In an amalgam, mercury and silver are in the ratio of 3 : 7. In the second amalgam, the ratio of same elements is 1 : 9. If equal quantities of these two amalgam are mixed to form a new amalgam, then what will be the ratio of both of these elements in the new amalgam?

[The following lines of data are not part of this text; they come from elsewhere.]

Relaxed structures: TiV3O8

One point defect at a time was put into TiV3O8: V vacancy (11-fold site); Ti-on-V antisite (6-fold site). The perfect cell has 36 atoms. Its lattice was held, and the atoms relaxed.

TiV3O8 (Cm), spin-polarized, relaxed in PBE:
{"group": "Cm", "cell": {"a": 12.14, "b": 3.715, "c": 6.485, "beta": 107.11}, "sites": [["O", "2a", 0.0592, 0.5, 0.3677], ["O", "2a", 0.1321, 0.5, 0.0114], ["O", "2a", 0.1407, 0, 0.712], ["O", "2a", 0.234, 0, 0.3446], ["O", "2a", 0.2681, 0.5, 0.6581], ["O", "2a", 0.3593, 0.5, 0.2927], ["O", "2a", 0.3649, 0, 0.994], ["O", "2a", 0.4405, 0, 0.6277], ["Ti", "2a", 0.0999, 0.5, 0.6987], ["V", "2a", 0.1959, 0.5, 0.2789], ["V", "2a", 0.3063, 0, 0.7209], ["V", "2a", 0.3991, 0, 0.2931]]}

A neutral V vacancy (11-fold site) in TiV3O8 (Cm), 36-atom cell, spin-polarized, relaxed in PBE (doubtful: the result may have an error that comes from the set-up or the analysis):
35
Lattice="1.8899 -3.7151 -6.204 -4.18 1.8576 -6.1866 6.0699 5.5727 -0.0174" pbc="T T T"
V -0.516 -0.046 -10.699
O 1.436 -0.011 -10.534
Ti 1.971 1.85 -10.494
O -0.135 1.846 -10.273
O 3.804 1.833 -10.115
O -2.189 0.027 -10.022
O 1.843 1.8 -8.468
O -0.374 0.172 -8.161
V 3.794 1.962 -8.052
O 3.804 3.711 -8.052
V -2.309 -0.064 -7.99
O -1.916 1.997 -7.961
V 0.096 1.829 -7.904
O 0.417 -1.857 -6.217
O 3.634 1.819 -6.19
O 0.322 1.968 -6.246
O 0.228 5.49 -6.249
O 3.455 -1.819 -6.129
O 3.566 5.559 -6.149
Ti 6.218 3.718 -4.636
V 3.78 1.862 -4.498
V 3.738 5.564 -4.462
O -0.396 0.054 -4.364
O 5.727 1.803 -4.399
Ti 0.059 1.856 -4.299
O 4.036 3.688 -4.253
O -2.076 1.879 -4.224
O 1.94 1.85 -3.959
O 0.124 1.856 -2.305
O 3.96 1.894 -2.259
O 6.021 3.792 -2.152
O 3.784 5.37 -2.195
V 1.751 1.892 -1.974
O 2.172 3.591 -1.805
V 4.341 3.705 -1.737

A neutral Ti-on-V antisite (6-fold site) in TiV3O8 (Cm), 36-atom cell, spin-polarized, relaxed in PBE:
36
Lattice="1.8899 -3.7151 -6.204 -4.18 1.8576 -6.1866 6.0699 5.5727 -0.0174" pbc="T T T"
V -0.455 0.005 -10.675
O 1.505 0.005 -10.612
Ti 2.005 1.861 -10.517
O -0.122 1.855 -10.222
O -2.269 0.005 -10.065
O 3.795 1.85 -10.097
O 1.88 1.847 -8.47
O 5.783 1.857 -8.358
O -0.3 -0.006 -8.315
V -2.411 -0.008 -8.006
O -1.928 1.856 -7.981
V 3.671 1.863 -8.025
O 4.141 3.712 -8.003
V 0.009 -1.859 -7.939
V 0.041 1.85 -7.944
O 0.307 -1.869 -6.274
O 0.3 1.881 -6.284
O 0.314 5.562 -6.272
O 3.538 1.848 -6.163
O 3.51 5.569 -6.161
O 3.454 -1.844 -6.129
V 3.748 1.862 -4.479
V 3.725 5.563 -4.48
O -0.355 0.002 -4.425
O 5.729 1.85 -4.426
Ti 0.086 1.852 -4.351
Ti 6.199 3.717 -4.371
O 4.057 3.717 -4.098
O -2.017 1.858 -4.047
O 1.893 1.86 -3.925
O -0.022 1.864 -2.305
O 6.05 3.718 -2.296
O 3.885 1.865 -2.189
Ti 1.788 1.86 -1.901
O 2.267 3.721 -1.803
V 4.236 3.723 -1.736
Relaxed structures: Ag2CuSbSe4

In Ag2CuSbSe4, one Ag atom in 8 was replaced by Li or Mg. All runs used one cell of 32 atoms, in which the atoms and the lattice relaxed.

Ag2CuSbSe4 (I-42m), relaxed in BEEF-vdW (VASP):
{"group": "I-42m", "cell": {"a": 5.878, "c": 12.699}, "sites": [["Ag", "4d", 0, 0.5, 0.25], ["Cu", "2a", 0, 0, 0], ["Sb", "2b", 0, 0, 0.5], ["Se", "8i", 0.239, 0.239, 0.8839]]}

Li substituting for Ag in Ag2CuSbSe4 (I-42m), 1 in 8, relaxed in r2SCAN (our DFT code):
{"group": "I-4", "cell": {"a": 8.124, "c": 24.8}, "sites": [["Ag", "2b", 0, 0, 0.5], ["Ag", "2c", 0, 0.5, 0.25], ["Ag", "2d", 0, 0.5, 0.75], ["Ag", "4e", 0, 0, 0.2517], ["Ag", "4f", 0, 0.5, 0.5019], ["Cu", "8g", 0.2466, 0.2494, 0.876], ["Li", "2a", 0, 0, 0], ["Sb", "8g", 0.247, 0.2499, 0.1242], ["Se", "8g", 0.0089, 0.2426, 0.9348], ["Se", "8g", 0.0096, 0.7478, 0.6817], ["Se", "8g", 0.0124, 0.2516, 0.4334], ["Se", "8g", 0.0126, 0.7515, 0.1834]]}

Li substituting for Ag in Ag2CuSbSe4 (I-42m), 1 in 8, relaxed in PBEsol (our DFT code):
{"group": "I-4", "cell": {"a": 8.085, "c": 24.315}, "sites": [["Ag", "2b", 0, 0, 0.5], ["Ag", "2c", 0, 0.5, 0.25], ["Ag", "2d", 0, 0.5, 0.75], ["Ag", "4e", 0, 0, 0.2512], ["Ag", "4f", 0, 0.5, 0.5019], ["Cu", "8g", 0.2466, 0.2498, 0.8759], ["Li", "2a", 0, 0, 0], ["Sb", "8g", 0.2476, 0.251, 0.1246], ["Se", "8g", 0.0127, 0.2437, 0.9355], ["Se", "8g", 0.0159, 0.7484, 0.6836], ["Se", "8g", 0.0187, 0.751, 0.1849], ["Se", "8g", 0.0189, 0.2517, 0.4351]]}

Li substituting for Ag in Ag2CuSbSe4 (I-42m), 1 in 8, relaxed in BEEF-vdW (VASP):
{"group": "I-4", "cell": {"a": 8.299, "c": 25.215}, "sites": [["Ag", "2b", 0, 0, 0.5], ["Ag", "2c", 0, 0.5, 0.25], ["Ag", "2d", 0, 0.5, 0.75], ["Ag", "4e", 0, 0, 0.2522], ["Ag", "4f", 0, 0.5, 0.5022], ["Cu", "8g", 0.2455, 0.2486, 0.8763], ["Li", "2a", 0, 0, 0], ["Sb", "8g", 0.2466, 0.2494, 0.1239], ["Se", "8g", 0.0082, 0.2401, 0.9356], ["Se", "8g", 0.0089, 0.7471, 0.6812], ["Se", "8g", 0.0119, 0.7518, 0.1834], ["Se", "8g", 0.0122, 0.2519, 0.4335]]}

Mg substituting for Ag in Ag2CuSbSe4 (I-42m), 1 in 8, relaxed in r2SCAN (our DFT code):
{"group": "I-4", "cell": {"a": 8.209, "c": 24.601}, "sites": [["Ag", "2b", 0, 0, 0.5], ["Ag", "2c", 0, 0.5, 0.25], ["Ag", "2d", 0, 0.5, 0.75], ["Ag", "4e", 0, 0, 0.253], ["Ag", "4f", 0, 0.5, 0.0015], ["Cu", "8g", 0.247, 0.7505, 0.1252], ["Mg", "2a", 0, 0, 0], ["Sb", "8g", 0.2462, 0.2531, 0.1249], ["Se", "8g", 0.0107, 0.7463, 0.6817], ["Se", "8g", 0.0139, 0.7525, 0.1845], ["Se", "8g", 0.015, 0.2484, 0.9351], ["Se", "8g", 0.0152, 0.2486, 0.4331]]}

Mg substituting for Ag in Ag2CuSbSe4 (I-42m), 1 in 8, relaxed in PBEsol (our DFT code):
{"group": "I-4", "cell": {"a": 8.167, "c": 24.148}, "sites": [["Ag", "2b", 0, 0, 0.5], ["Ag", "2c", 0, 0.5, 0.25], ["Ag", "2d", 0, 0.5, 0.75], ["Ag", "4e", 0, 0, 0.2521], ["Ag", "4f", 0, 0.5, 0.0027], ["Cu", "8g", 0.2479, 0.7512, 0.1263], ["Mg", "2a", 0, 0, 0], ["Sb", "8g", 0.2463, 0.7471, 0.3754], ["Se", "8g", 0.0142, 0.7476, 0.6838], ["Se", "8g", 0.0174, 0.7516, 0.1859], ["Se", "8g", 0.0196, 0.2522, 0.9355], ["Se", "8g", 0.0226, 0.2475, 0.4343]]}

Mg substituting for Ag in Ag2CuSbSe4 (I-42m), 1 in 8, relaxed in BEEF-vdW (VASP):
{"group": "I-4", "cell": {"a": 8.381, "c": 25.054}, "sites": [["Ag", "2b", 0, 0, 0.5], ["Ag", "2c", 0, 0.5, 0.25], ["Ag", "2d", 0, 0.5, 0.75], ["Ag", "4e", 0, 0, 0.2533], ["Ag", "4f", 0, 0.5, 0.0021], ["Cu", "8g", 0.2459, 0.7509, 0.1252], ["Mg", "2a", 0, 0, 0], ["Sb", "8g", 0.2462, 0.2519, 0.1245], ["Se", "8g", 0.0095, 0.746, 0.6813], ["Se", "8g", 0.0122, 0.7525, 0.1844], ["Se", "8g", 0.0141, 0.2482, 0.4329], ["Se", "8g", 0.0148, 0.2471, 0.9359]]}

To solve the problem, we will follow these steps: ### Step 1: Understand the ratios in the two amalgams. - In the first amalgam, the ratio of mercury to silver is 3:7. - In the second amalgam, the ratio of mercury to silver is 1:9. ### Step 2: Define the total parts in each amalgam. - For the first amalgam, the total parts = 3 (mercury) + 7 (silver) = 10 parts. - For the second amalgam, the total parts = 1 (mercury) + 9 (silver) = 10 parts. ### Step 3: Assume equal quantities of each amalgam. Let’s assume we take an equal quantity of each amalgam, denoted as \( x \). ### Step 4: Calculate the quantity of mercury and silver in the first amalgam. - Quantity of mercury in the first amalgam = \( \frac{3}{10}x \) - Quantity of silver in the first amalgam = \( \frac{7}{10}x \) ### Step 5: Calculate the quantity of mercury and silver in the second amalgam. - Quantity of mercury in the second amalgam = \( \frac{1}{10}x \) - Quantity of silver in the second amalgam = \( \frac{9}{10}x \) ### Step 6: Combine the quantities of mercury and silver from both amalgams. - Total quantity of mercury in the new amalgam = \( \frac{3}{10}x + \frac{1}{10}x = \frac{4}{10}x = \frac{2}{5}x \) - Total quantity of silver in the new amalgam = \( \frac{7}{10}x + \frac{9}{10}x = \frac{16}{10}x = \frac{8}{5}x \) ### Step 7: Find the ratio of mercury to silver in the new amalgam. - The ratio of mercury to silver = \( \frac{\frac{2}{5}x}{\frac{8}{5}x} \) - This simplifies to \( \frac{2}{8} = \frac{1}{4} \) ### Conclusion: The ratio of mercury to silver in the new amalgam is \( 1:4 \). ---